The following is an excerpt from from Gar Alperovitz’s What Then Must We Do? (Chelsea Green, 2013) and is reprinted with permission of the publisher. Learn more about the book here

By the way, and finally (for the moment), there are also many, many worker-owned companies structured in ways different from traditional co-ops—indeed, around eleven thousand of them, involving 10.3 million people, in virtually every sector, some very large and sophisticated.1 Technically, these companies are called ESOPs (employee stock ownership plans), and in fact three million more individuals are involved in worker-owned companies of this kind than are members of unions in the private sector.2

Here are some examples from different sectors.

The Appleton company is a large paper products manufacturer based in Appleton, Wisconsin. Formed in 1907, it employs around two thousand people and has been 100 percent employee-owned since 2001. In 2010 net sales were around $850 million. Appleton become employee-owned when the company was put up for sale by Arjo Wiggins Appleton, the multinational corporation that owned it—and the employees decided they had just as much right to buy it as anyone else.

W. L. Gore—the maker of Gore-Tex apparel—has been owned since 1974 by (currently more than ninety-five hundred) worker-owners in thirty countries across the world and has annual revenues of around $3 billion. It regularly ranks on Fortune’s Best Companies to Work For list.

Although a majority of ESOP firms are small or medium in size, typically with one hundred to five hundred employees, some are a good deal larger. For instance, Hy-Vee, a midwestern supermarket chain with fifty-six thousand employees, 235 retail stores, and $7.6 billion in sales, is employee-owned through a profit-sharing program and is forty-eighth on Forbes’s list of the largest American private companies. Lifetouch, a company specializing in school pictures, has twenty-six thousand employee-owners working in all fifty states and over $1 billion in annual revenues.

The growth of ESOPs is a very American tale. It involves a corporate lawyer and banker named Louis Kelso who became convinced that some way to democratize ownership was important—and put his skills to work figuring out how to do it. It also involves the late senator Russell Long, the son of the radical 1930s populist governor and senator from Louisiana, Huey Long. (Long Junior happened to be chairman of the Senate Finance Committee, and he and Kelso worked out very significant tax incentives for businesses that sell their companies to employees.)

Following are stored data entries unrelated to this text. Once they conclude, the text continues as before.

compound & symmetry & case & method & remark & result \\
\hline
Re5As4 & I4/m, #87 & - & PET-OMAD-S (machine-learned potential) & - & volume 16.6 Å³/atom \\
ScAlN2 & P3m1 & - & PET-OMat-S+D3(BJ) (machine-learned potential) & - & formation energy -1.59 eV/atom \\
ZrPtSi & F-43m & -1% biaxial strain in the (001) plane & LDA & without LO-TO splitting & highest zone-center phonon frequency 280 cm-1 \\
Cs2NaCoF6 & Fm-3m, #225 & -0.5% uniaxial strain parallel to [111] & PET-OMat-S (machine-learned potential) & - & energy relative to the unstrained cell 0.079 meV/atom; uniaxial stress, positive in tension -0.297 GPa \\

Historically, some folks—and some unions as well—haven’t always liked ESOPs, and for a couple of reasons. First, there have been some very highly publicized “bad apple” tales. This has created suspicion about all the apples even though the vast majority of ESOPs have a solid record of performance. Second, most ESOPs have not been set up to encourage democratic control. They have been structured so that a trust votes the shares owned by the workers; in these cases the employees still partake in the profits, but they don’t necessarily have a say in how the company is run. This framework arose in part because the original legislation reflected the concerns of bankers financing ESOPs, as well as some tactical fights in Congress—and this fact, too, has raised legitimate questions.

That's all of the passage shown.